House Intelligence Committee Chairman Mike Rogers (R-Mich.) and ranking Democratic member Dutch Ruppersberger (D-Md.) said their proposal serves the nation’s security interests better than Obama’s. While under Obama’s proposal—which he called on Congress to pass “quickly” Tuesday—court approval would be needed before a monitoring request is granted, the House bill would require that approval after the fact.
“We want to have a flexible system so that we can deal with something right away,” said Ruppersberger, whose district includes the NSA’s Fort Meade headquarters.
Ruppersberger and Rogers stressed their belief that the current program is legal and properly regulated, and said they were responding only to correct what they called misperceptions created by the massive leaks from former contractor Edward Snowden.

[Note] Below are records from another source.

Estimated by a model fitted to DFT

Crystal; Symmetry; Case; Functional; Remark; Result
monoclinic HfO2; P21/c; interstitial H paired with an extra, interstitial Mn atom; ML-estimated HSE06; shallow levels aren't counted; (-1/-2) level measured from the valence band maximum 4.83 eV
silicon; -; Lu_Si-Ni_i complex; ML-HSE06; shallow levels aren't counted; thermodynamic charge transition level (+1/0) from the valence band 0.46 eV
3C-SiC; -; Ge_Si-H_i complex; surrogate HSE06; shallow levels aren't counted; transition level above valence band (+1/-1) 1.85 eV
Machine-learning estimates, not calculations

Ta(110)/SiO2(111) (α-cristobalite type) interface by ML-r²SCAN+rVV10 (remark: this method failed a lab check: a work of adhesion's change between two substrates) → work of separation 1.41 J/m²
Re(0001)/orthorhombic perovskite-type LaInO3(010) interface by ML-r²SCAN+rVV10 (remark: this method failed a lab check: a work of adhesion's change between two substrates) → work of separation 2.52 J/m²
Pt(110) [Fm-3m] with a Co2FeAl(110) [Fm-3m] overlayer by ML-r²SCAN+rVV10 → work of separation 4.89 J/m²
Pd(111) [Fm-3m] with a LaBi(100) [Fm-3m] overlayer by ML-r²SCAN+rVV10 → work of separation 2.62 J/m²
Fm-3m NbN(100) on Pm-3m VTc(110) by ML-r²SCAN+rVV10 → work of separation 3.57 J/m²
AgCuS(010) [Cmcm] with a LaScO3(001) [Pnma] overlayer by ML-r²SCAN+rVV10 → work of separation 0.88 J/m²
Sr4As2O(001) [I4/mmm] with a CuSe2(001) [Pnnm] overlayer by ML-r²SCAN+rVV10 (remark: this method failed a lab check: work of separation) → work of separation 1.26 J/m²
Ag(100) [Fm-3m] with a NbRh3(100) [Pm-3m] overlayer by ML-r²SCAN+rVV10 → work of separation 3.28 J/m²
Ba2CaWO6(001) [I4/m] with a VIr3(100) [Pm-3m] overlayer by ML-r²SCAN+rVV10 (remark: this method failed a lab check: work of separation) → work of separation 1.76 J/m²
Pnma ZrPtGe(100) on R-3m Ti8C5(01-12) by ML-r²SCAN+rVV10 → work of separation 2.97 J/m²
P4/mmm MnPt(001) on I41/a BaWO4(001) by ML-r²SCAN+rVV10 (remark: this method failed a lab check: work of separation) → work of separation 1.02 J/m²
Se(10-10) [P3121] with a ThCl4(100) [I41/amd] overlayer by ML-r²SCAN+rVV10 → work of separation 0.16 J/m²
NaF(100) [Fm-3m] with a CaZnF4(001) [I41/a] overlayer by ML-r²SCAN+rVV10 → work of separation 0.62 J/m²
LaGaO3(100) [Pnma] with an YIr2(110) [Fd-3m] overlayer by ML-r²SCAN+rVV10 (remark: this method failed a lab check: work of separation) → work of separation 2.71 J/m²
Sr(001)/VSi-ended A15-type V3Si(001) interface by ML-r²SCAN+rVV10 (remark: this method has passed no lab check, and failed one on pairs that react) → work of separation 1.95 J/m²
Ti2GaC(10-10) [P63/mmc] with a Pt2Ge3(100) [Pnma] overlayer by ML-r²SCAN+rVV10 → work of separation 2.4 J/m²
P-6m2 ZrTe(10-10) on Pbca ZnAs(001) by ML-r²SCAN+rVV10 (remark: this method failed a lab check: work of separation) → work of separation 0.37 J/m²
SnO2(101) [P42/mnm] with a RuAl(100) [Pm-3m] overlayer by ML-r²SCAN+rVV10 (remark: this method failed a lab check: work of separation) → work of separation 3.22 J/m²
InGaO3(11-20) [P63/mmc] with a BaCu4S3(021) [Cmcm] overlayer by ML-r²SCAN+rVV10 → work of separation 1.11 J/m²
K(110)/wolframite-type MgWO4(010) interface by ML-r²SCAN+rVV10 (remark: this method failed a lab check: a work of adhesion's change between two substrates) → work of separation 0.56 J/m²
Zr3Te(100) [I-4] with a Ba2Nb5O9(001) [P4/mmm] overlayer by ML-r²SCAN+rVV10 → work of separation 2.2 J/m²
Ir(111)/TaN(10−11) (ε-TaN type) interface by ML-r²SCAN+rVV10 (remark: this method has passed no lab check, and failed one on pairs that react) → work of separation 3.82 J/m²
V3Ge(100) [Pm-3n] with a Hf2Si(001) [I4/mcm] overlayer by ML-r²SCAN+rVV10 → work of separation 4.43 J/m²
TlF(100) [Pbcm] with a BaSnF6(10-10) [R-3] overlayer by ML-r²SCAN+rVV10 → work of separation 0.21 J/m²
Estimated by a model fitted to DFT

P3121 BiPO4(0001) on Fm-3m PbF2(111) / ML-predicted r2SCAN+rVV10 / work of separation: 0.77 J/m²
ThGe(100) on top of ThS$_{2}$(001) / ML-predicted r2SCAN+rVV10 (remark: this method failed a lab check: work of separation) / work of separation: 1.18 J/m²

Surrogate-model predictions

zincblende gallium arsenide, pair made of Ca on the Ga site and Cd on the Ga site
functional: ML-predicted DFT-HSE06
binding energy (positive if bound) for Ca_Ga^- + Cd_Ga^- ⇌ (Ca_Ga–Cd_Ga)^2-: -0.35 eV

α-gallium nitride, pair made of As on the N site and an interstitial Cu atom
functional: surrogate DFT-HSE06
remark: shallow levels aren't counted
E(+/−) - E_VBM: 3.04 eV

fluorite-type cobalt disilicide (space group Fm-3m), Si-vacancy-assisted migration of Si-site W
functional: ML-predicted DFT-r2SCAN
migration barrier: 2.23 eV

bixbyite indium oxide (space group Ia-3), migration of the Ta interstitial, charge state +2
functional: estimated DFT-r2SCAN
migration barrier: 1.74 eV

4H-silicon carbide (space group P63mc), pair made of Ag on the Si site and K on the C site
functional: ML-predicted DFT-HSE06
binding energy (positive if bound) for Ag_Si^2- + K_C^- ⇌ (Ag_Si–K_C)^3-: 1.33 eV

zincblende Si0.5Ge0.5, pair made of As on the Ge site and an interstitial Li atom, modeled as an ordered alloy
functional: ML-DFT-HSE06
binding energy (positive if bound) for neutral pair from neutral constituents: 0.16 eV

monoclinic HfO2 (space group P21/c), As on O's site next to In on Hf's site
functional: ML-DFT-HSE06
binding energy (positive if bound) for As_O^3+ + In_Hf^- ⇌ (As_O–In_Hf)^2+: 1.43 eV

TaN (space group P-6m2), Au migration by the vacancy mechanism, WC-type, on N's site, paired with a vacancy of N
functional: ML-DFT-r2SCAN
migration barrier: 4.44 eV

Machine-learning estimates, not calculations

Task: estimate the surrogate hybrid DFT (HSE06) result for As on O's site next to N on O's site in θ-Al2O3 in C2/m.
Answer: binding energy (positive if they attract) (Fermi level at the valence band's top) 0.5 eV

Task: estimate the ML-estimated hybrid DFT (HSE06) result for C on O's site next to Hf on Mg's site in MgO in Fm-3m (remark: shallow levels aren't counted).
Answer: transition level above valence band (+4/+2) 1.36 eV

Task: estimate the ML-DFT (r2SCAN) result for Ar migration by the interstitial mechanism in Y2O3 in Ia-3 (bixbyite, charge 0).
Answer: migration barrier 1.43 eV

Task: estimate the ML-predicted DFT (r2SCAN) result for vacancy-mediated tin diffusion on the carbon sublattice in 3C-CSi in F4̄3m, No. 216 (q=+2).
Answer: migration barrier 6.15 eV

Surrogate-model predictions

{"formula": "Y5Ge3 (0001) (P63/mcm) on an Ag (111) (Fm-3m) substrate", "xc": "surrogate r2SCAN+rVV10", "work of separation [J m-2]": 1.8}
{"formula": "I4/mmm Y2BiO2(103) on Fm-3m KF(100)", "xc": "surrogate r2SCAN+rVV10", "remark": "this method failed a lab check: work of separation", "work of separation [J m-2]": 0.6}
Rough figures, taken from calculations and perturbed at random

formula & space group & system & theory & remark & result \\
\hline
wurtzite AlN & - & B occupying one Al site directly beside Mg substituting for Al & approximate HSE06 & - & binding energy associated with B_Al(0) + Mg_Al(-1) → B_Al–Mg_Al(-1) 0.19 eV \\
4H-SiC & - & nearest-neighbor pair of a V_C vacancy and substitutional Cl on the C sublattice & approximate HSE06 & Cl_C–v_C(0) has rearranged away from the named sites & neutral binding energy 3.18 eV \\
baddeleyite-type HfO2 & - & La_Hf-Lu_Hf pair & approximate HSE06 & the host may rearrange around La_Hf–Lu_Hf(0) & transition level for 0/-2 relative to the VBM 0.47 eV \\
α-quartz SiO2 & - & complex of Ga on the Si site and Mg substituting for Si & approximate HSE06 & - & energy of the -1/-2 transition below the conduction band bottom 4.47 eV \\
zinc-blende AlAs & - & interstitial H directly beside O at a site normally held by As & approximate HSE06 & the host may rearrange around O_As–H_i(-2); at or just beyond a band edge in HSE06 & 0/-2 thermodynamic level (from VBM) 2 eV \\
TiC & Fm-3m & Ti-site Sn with an adjacent Ti vacancy, rock-salt & approximate r2SCAN & The search reached its limit of time before it had tried every likely hop, so a lower path is likelier than usual; In r2SCAN the search met a form with two or more host atoms on other elements' sites, 4.6 eV under the path's top; The C atoms round a vacancy of Ti can bond to each other in many ways, of which a search meets only some & migration enthalpy (in all three dimensions) 6.07 eV \\
HfZrO4 & Pc & La on Hf's site next to interstitial H, an ordered alloy & approximate HSE06 & - & 0/-2 ionization level above the VBM 3.86 eV \\
hafnon, HfSiO4 & - & Al on Si's site next to B on Si's site & approximate HSE06 & Al_Si–B_Si can rearrange into a lower defect & pair binding energy at total charge -1 0 eV \\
Surrogate-model predictions

According to surrogate r²SCAN+rVV10, cubic Mo<sub>3</sub>Ge (111) on a rhombohedral TlBiS<sub>2</sub> (0001) substrate (remark: this method failed a lab check: work of separation) has a work of separation of 1.68 J/m². At the surrogate r²SCAN+rVV10 level, tetragonal XeF<sub>2</sub> (101) on a tetragonal BaO<sub>2</sub> (001) substrate shows a work of separation of 0.41 J/m². At the surrogate r²SCAN+rVV10 level, cubic YPt<sub>3</sub> (100) on a cubic ZnGa<sub>2</sub>O<sub>4</sub> (110) substrate (remark: this method failed a lab check: work of separation) shows a work of separation of 1.85 J/m². According to surrogate r²SCAN+rVV10, hexagonal Ti<sub>2</sub>InN (0001) on an antifluorite K<sub>2</sub>Te (111) substrate (remark: this method failed a lab check: work of separation) has a work of separation of 0.67 J/m². At the surrogate r²SCAN+rVV10 level, P4/mmm TaRu(111) on P4/mmm FeNi(001) shows a work of separation of 4.23 J/m². At the surrogate r²SCAN+rVV10 level, tetragonal BaSe<sub>3</sub> (101) on an orthorhombic BiF<sub>3</sub> (100) substrate shows a work of separation of 0.72 J/m². At the surrogate r²SCAN+rVV10 level, orthorhombic TiSi (210) on a rock-salt TbTe (100) substrate shows a work of separation of 1.19 J/m². At the surrogate r²SCAN+rVV10 level, Ibam V6Si5(110) on Fm-3m Rh(111) shows a work of separation of 5.26 J/m².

Estimated by a model fitted to DFT

Q: What does ML-estimated HSE06 give for a nearest-neighbor pair of a La atom occupying a Hf site and substitutional As on the O sublattice in monoclinic HfO2 (P21/c)?
A: The binding energy (positive if they attract) (As_O(+2) + La_Hf(-1) → As_O–La_Hf(+1)) is 1.07 eV.

Q: What does estimated HSE06 give for the nearest-neighbour configuration of substitutional Fe on the Ga site and the Y-on-Ga substitution in wurtzite GaN?
A: The Fermi-level-dependent binding energy at the conduction band's bottom is 0.13 eV.

Task: estimate the ML-HSE06 result for N occupying one C site paired with a single Sb atom replacing Si at nearest-neighbour distance in 4H-SiC.
Answer: binding energy (attraction positive) for N_C(+1) + Sb_Si(+1) + 2 e⁻ → N_C–Sb_Si(0) 1.23 eV

Task: estimate the ML-HSE06 result for the nearest-neighbour configuration of substitutional W on the Zr site and Sc substituting for Zr in monoclinic ZrO2 (P21/c).
Answer: complex binding energy for total charge 0 0.31 eV

Task: estimate the surrogate HSE06 result for an iron atom at an interstitial site beside selenium substituting for silicon in silicon.
Answer: E_B (neutral) 0.57 eV

Q: What does ML-HSE06 give for Li on Al's site next to interstitial Mn in α-Al2O3?
A: The binding energy (positive if they attract) (Li_Al(-2) + Mn_i(+1) → Li_Al–Mn_i(-1)) is 1.51 eV.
Estimates for ideal, clean interfaces

Crystal  Functional  Work of separation [J/m²]
film of YPt<sub>2</sub>(111) on SrHg(111)  ML-predicted r2SCAN+rVV10  2.43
Estimates for ideal, clean interfaces

cubic CoSi2(111)/orthorhombic TlF(100) interface by ML-predicted r2SCAN+rVV10 (remark: this method failed a lab check: work of separation) => work of separation 0.55 J/m²
Ce(111) on a NaF(001) (rock salt structure) substrate by ML-predicted r2SCAN+rVV10 (remark: this method failed a lab check: a work of adhesion's change between two substrates) => work of separation 0.48 J/m²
Rough figures, taken from calculations and perturbed at random.

The value we adopt for the approximate r2SCAN+rVV10 with HSE06 band edges valence-band offset (BiPO4 minus AlAs) of BiPO4(10-10) deposited on AlAs(110) is about -3.14 eV.
Question: For BaTe(100) deposited on triclinic HfZrO4(001) [baddeleyite (001)], what is the valence-band offset (BaTe minus HfZrO4) in approximate r2SCAN+rVV10 with HSE06 band edges? Answer: 2.23 eV.
What does approximate r2SCAN+rVV10 with HSE06 band edges give for the valence-band offset (AlAs minus AgIn5Se8) of F-43m AlAs(110) on P-42m AgIn5Se8(001)? about 0.0 eV.
The value we adopt for the approximate r2SCAN+rVV10 with HSE06 band edges valence-band offset (CuAlS2 minus BN) of CuAlS2(101) deposited on hexagonal BN(0001) is about 0.3 eV.
Going by approximate r2SCAN+rVV10 with HSE06 band edges, the valence-band offset (MoS2 minus SrSb2O6) for rhombohedral MoS2(0001) deposited on SrSb2O6(11-20) should be 3.18 eV.
With the approximate r2SCAN+rVV10 with HSE06 band edges functional, the valence-band offset (La4O4Se3 minus AgInTe2) for La4O4Se3(110) deposited on AgInTe2(110) works out to -1.10 eV.
At the approximate r2SCAN+rVV10 with HSE06 band edges level, the valence-band offset (Rb2Se minus Ga2AsP) for Rb2Se(110) deposited on Ga2AsP(100) [zincblende (110)] is -1.5 eV.
The approximate r2SCAN+rVV10 with HSE06 band edges valence-band offset (Sr2Ta2O7 minus OsP2) for Sr2Ta2O7(010) deposited on OsP2(101) is -3.6 eV.
Entry for Te3SeO8(001) deposited on ZrMo2O8(001): approximate r2SCAN+rVV10 with HSE06 band edges valence-band offset (Te3SeO8 minus ZrMo2O8) = about 0.97 eV.
The approximate r2SCAN+rVV10 with HSE06 band edges prediction for the valence-band offset (SrAs minus Dy2O3) of SrAs(10-10) deposited on Dy2O3(110) (remark: 4f levels left out) is 3.78 eV.
The table lists the approximate r2SCAN+rVV10 with HSE06 band edges valence-band offset (CdSe minus Lu2O3) for cubic CdSe(110) deposited on Lu2O3(110) as about 1.58 eV.
For the valence-band offset (SrZn2As2 minus Si3N4) for SrZn2As2(0001) deposited on hexagonal Si3N4(0001), the approximate r2SCAN+rVV10 with HSE06 band edges value is about 0.20 eV.
Machine-learning estimates, not calculations

At the estimated r²SCAN level, diffusion of interstitial Zr in orthorhombic disilicon dinitride oxide (space group #36) (net charge 0) shows a migration barrier of 0.94 eV. According to estimated HSE, vacancy-mediated As diffusion on the O sublattice in θ-aluminium oxide (space group #12) (singly negative) has a migration barrier of 4.29 eV. At the estimated HSE level, diffusion of interstitial Ga in α-quartz germanium oxide (space group #152) (singly negative) shows a migration barrier of 1.2 eV. According to ML-predicted HSE, Nb replacing Ga next to S replacing N in gallium(III) nitride has an association energy (positive if bound) for EF at midgap of -0.93 eV.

Estimates for ideal, clean interfaces

We ran estimated r2SCAN+rVV10 on BaNbO3(100) covered by Ti2InN(0001) and found that its work of separation is 2.72 J/m².
We ran estimated r2SCAN+rVV10 on CdP2(100) covered by WP2(010) (remark: this method failed a lab check: work of separation) and found that its work of separation is 1.04 J/m².
When Rb2PtS2(001) covered by Cu2SnTe3(121) is calculated with estimated r2SCAN+rVV10 (remark: this method failed a lab check: work of separation), the work of separation is 0.53 J/m².
We ran estimated r2SCAN+rVV10 on P6422 TaSi2(10-11) on Im-3m W(110) and found that its work of separation is 4.51 J/m².
We ran estimated r2SCAN+rVV10 on P41212 Ti5Si4(101) on I41/amd MoB(001) and found that its work of separation is 4.23 J/m².
When the baddeleyite-type HfO2(111)/Ni(001) interface is calculated with estimated r2SCAN+rVV10 (remark: this method failed a lab check: a work of adhesion's change between two substrates), the work of separation is 1.66 J/m².
We ran estimated r2SCAN+rVV10 on NiSi(011) covered by Fe(100) and found that its work of separation is 3.63 J/m².
When HfMo2(100) covered by Pr(0001) is calculated with estimated r2SCAN+rVV10, the work of separation is 3.08 J/m².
Estimated by a model fitted to DFT

cadmium telluride (space group #216), Cd-vacancy-assisted migration of Cd-site Y, zinc-blende, 1- charge state by ML-predicted DFT (r2SCAN) → migration barrier 1.24 eV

These calculated values have been blurred a little, so none is exact

Within approximate DFT-HSE06, the F-Si pair (F_O–Si_Hf) in o-HfO₂ in Pca2₁ (remark: some electrons of F_O–Si_Hf(-2) may be the host's own; some electrons of F_O–Si_Hf(-3) may be the host's own) is found to have an ε(2-/3-) − E_v of 5.53 eV.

Surrogate-model predictions

Compound  Functional  Remark  Ideal work of separation [J/m²]
Be(0001)/anti-CdI2-structured Ta2C(01−11) interface  ML-predicted r²SCAN+rVV10  this method has passed no lab check, and failed one on pairs that react  3.69
LaZn5(11-21) [P6/mmm]/NdZn(110) [Pm-3m] interface  ML-predicted r²SCAN+rVV10  -  2.17
ZnCr2O4(100) [Fd-3m]/CsBr(100) [Pm-3m] interface  ML-predicted r²SCAN+rVV10  -  0.95
Tc(10-11) [P63/mmc]/HfSe3(001) [P21/m] interface  ML-predicted r²SCAN+rVV10  this method failed a lab check: work of separation  2.08
I4/mcm Zr2Ni(101) on P63/mmc MoSe2(0001)  ML-predicted r²SCAN+rVV10  this method failed a lab check: work of separation  1.35
C2/c CaAl4O7(100) on C2/c SrAl4O7(100)  ML-predicted r²SCAN+rVV10  -  2.43
CsAuCl3(112) [I4/mmm]/GaP(110) [F-43m] interface  ML-predicted r²SCAN+rVV10  -  0.41
Cd(0001) on GeO2(0001) (quartz structure)  ML-predicted r²SCAN+rVV10  this method failed a lab check: a work of adhesion's change between two substrates  0.42
MoSi2(001) [I4/mmm]/Fe3Al2Si4(021) [Cmcm] interface  ML-predicted r²SCAN+rVV10  -  3.12
MoC(10-10) [P-6m2]/FeP2(101) [Pnnm] interface  ML-predicted r²SCAN+rVV10  this method failed a lab check: work of separation  3.84
WSi2(101) [I4/mmm]/BaAl2Te4(100) [P4/nbm] interface  ML-predicted r²SCAN+rVV10  this method failed a lab check: work of separation  0.72
TaB2(10-12) [P6/mmm]/Na3Sb(0001) [P63/mmc] interface  ML-predicted r²SCAN+rVV10  this method failed a lab check: work of separation  1.34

Estimated by a model fitted to DFT

cubic scandium sesquioxide [Ia3̄], migration of the molybdenum interstitial, bixbyite, charge state +3 | surrogate r²SCAN | migration barrier: 2.09 eV
cubic red copper oxide [Pn3̄m], chlorine–carbon complex (Cl(O)–Cᵢ) | estimated HSE06 | binding energy (positive if they attract) (Cl_O(-1) + C_i(0) → Cl_O–C_i(-1)): 0.93 eV
monoclinic hafnium(IV) oxide, tantalum–sodium complex (Ta(Hf)–Naᵢ) | estimated HSE06 | binding energy (positive if they attract) (between neutral defects): 0.89 eV
α-aluminum(III) oxide, calcium–fluorine complex (Ca(Al)–Fᵢ) | ML-estimated HSE06 | binding energy (positive if they attract) (Ca_Al(-1) + F_i(0) → Ca_Al–F_i(-1)): 0.83 eV
molybdenite (moly disulfide) [P6₃/mmc], lithium–rhenium complex (Li(Mo)–Re(Mo)) | ML-HSE06 (remark: shallow levels aren't counted) | transition level below conduction band (0/-1): 1.18 eV
wurtzite GaN [P63mc], Si on Ga's site next to interstitial K | surrogate HSE06 | binding energy (positive if they attract) (Fermi level at mid-gap): -0.46 eV
tetragonal tin(II) oxide, nitrogen–zirconium complex (N(O)–Zr(Sn)) | ML-estimated HSE06 | binding energy (positive if they attract) (between neutral defects): 0.21 eV
β-trisilicon tetranitride, iron–tin complex (Fe(Si)–Sn(Si)) | ML-estimated HSE06 (remark: shallow levels aren't counted) | transition level above valence band (-1/-2): 3.9 eV
aluminium arsenide, manganese–sodium complex (Mnᵢ–Naᵢ) | ML-estimated HSE06 | binding energy (positive if they attract) (between neutral defects): 0.24 eV
baddeleyite (zirconium(IV) oxide), carbon–sulfur complex (C(O)–S(O)) | ML-predicted HSE06 (remark: shallow levels aren't counted) | transition level above valence band (0/-2): 3.6 eV
alpha-quartz SiO2 [P3221], Hf on Si's site next to Te on O's site | surrogate HSE06 (remark: shallow levels aren't counted) | transition level above valence band (+2/+1): 1.56 eV
rutile SnO2 [P42/mnm], Al on Sn's site next to interstitial Li | ML-HSE06 | binding energy (positive if they attract) (Al_Sn(-1) + Li_i(+1) → Al_Sn–Li_i(0)): 0.73 eV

Machine-learning estimates, not calculations

{"formula": "Al2O3", "case": "interstitial Ru carrying total charge +3, corundum", "xc": "ML-predicted r2SCAN", "hopping barrier for long-range diffusion [eV]": 4.01}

Machine-learning estimates, not calculations

surrogate HSE06 gives a phosphorus–beryllium defect pair (P_Ga–Beᵢ) in wurtzite GaN (P6₃mc) (remark: shallow levels aren't counted) a (+4/+2) defect level above the top of the valence band of 1.59 eV.
ML-HSE06 predicts that P on Ge's site next to Sc on Ge's site in alpha-quartz GeO2 (P3121) has a pair binding energy (P_Ge• + Sc_Ge× ⇌ (P_Ge-Sc_Ge)•, > 0 is attractive) of 0.71 eV.
ML-HSE06 predicts that a selenium–yttrium defect pair (SeN–YB) in h-BN has a pair binding energy (Se_N• + Y_B• ⇌ (Se_N-Y_B)••, > 0 is attractive) of 0.07 eV.
ML-r2SCAN gives V_N-mediated Se_N diffusion in N₂OSi₂ (Cmc2₁) (orthorhombic, charge state 0) a migration barrier of 4.69 eV.
estimated HSE06 predicts that a sodium–oxygen defect pair (Na_Y–Oᵢ) in cubic O₃Y₂ (Ia3̄) has a pair binding energy (EF at midgap, > 0 is attractive) of -1.1 eV.
surrogate HSE06 gives a calcium–magnesium defect pair (CaC–MgSi) in 4H-CSi (remark: shallow levels aren't counted) a (-2/-3) defect level above the top of the valence band of 3.09 eV.
ML-predicted HSE06 predicts that an iron–gallium defect pair (FeZn–GaZn) in wurtzite OZn (P6₃mc) has a pair binding energy (Fe_Zn× + Ga_Zn• ⇌ (Fe_Zn-Ga_Zn)•, > 0 is attractive) of 0.02 eV.
surrogate HSE06 predicts that a lithium–yttrium defect pair (LiSi–YSi) in β-N₄Si₃ (remark: shallow levels aren't counted) has a (+1/0) defect level above the top of the valence band of 0.45 eV.
estimated HSE06 gives a manganese–vacancy defect pair (MnZn–VZn) in GaInO₄Zn (P2/m) (an ordered alloy) a pair binding energy (EF at the CBM, > 0 is attractive) of 0.09 eV.
surrogate HSE06 predicts that a boron–zirconium defect pair (BHf–ZrHf) in HfO₂ (Pca2₁) has a pair binding energy (B_Hf•• + Zr_Hf× ⇌ (B_Hf-Zr_Hf)••, > 0 is attractive) of 0.12 eV.
ML-predicted HSE06 predicts that a chlorine–germanium defect pair (Cl_Ge–Geᵢ) in diamond-cubic Ge (Fd3̄m) has a pair binding energy (EF at midgap, > 0 is attractive) of 2.46 eV.
ML-estimated HSE06 gives a silicon–hydrogen defect pair (Si_W–Hᵢ) in 2H-S₂W a pair binding energy (neutral pair from neutral constituents, > 0 is attractive) of 2.02 eV.
ML-estimated HSE06 predicts that an iron–lithium defect pair (Fe_Si–Liᵢ) in alpha-quartz O₂Si (remark: shallow levels aren't counted) has a (+1/0) defect level above the top of the valence band of 1.05 eV.
surrogate HSE06 gives La on Ga's site next to Sr on Ga's site in CuAu-I ordered InGaAs2 (P-4m2) (an ordered alloy) (remark: shallow levels aren't counted) a (0/-1) defect level above the top of the valence band of 0.13 eV.
ML-estimated HSE06 predicts that a potassium–zinc defect pair (KSi–ZnSi) in HfO₄Si (I4₁/amd) has a pair binding energy (neutral pair from neutral constituents, > 0 is attractive) of 1.47 eV.
ML-estimated HSE06 gives W on Al's site next to Zn on Al's site in alpha-Al2O3 (R-3c) a pair binding energy (neutral pair from neutral constituents, > 0 is attractive) of 4.73 eV.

Estimates for ideal, clean interfaces

formula, functional, remark, work of separation [J m-2]
Bi (0001)/C-terminated WC (0001) (tungsten carbide structure) stack, surrogate r2SCAN+rVV10, "this method has passed no lab check, and failed one on pairs that react", 1.54
Fe(110) on BeO(10−10) (wurtzite structure), surrogate r2SCAN+rVV10, this method failed a lab check: a work of adhesion's change between two substrates, 1.46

“Candidly, we’re changing the program based upon a perception, not a reality,” Rogers said, blaming both the media and members of Congress for spreading misinformation. “So what I get so offended about in this whole process is that those members who say the intelligence committee has run amok—I believe that many members of this House did not do their basic Constitutional function in not learning the true operation of these programs.”
Rogers didn’t predict when the bill might get a vote on the House floor, but Ruppersberger said they were “very, very close” to the White House’s proposal. Rogers also hit the brakes on any movement to reform PRISM, another Snowden-revealed NSA program that reportedly taps into the central servers of leading American Internet companies to track foreign targets.
“I don’t believe that foreign collection on foreign soil is something that we need to change,” Rogers said. “I think we would be foolish and irresponsible if we disrupted them for any political purpose.”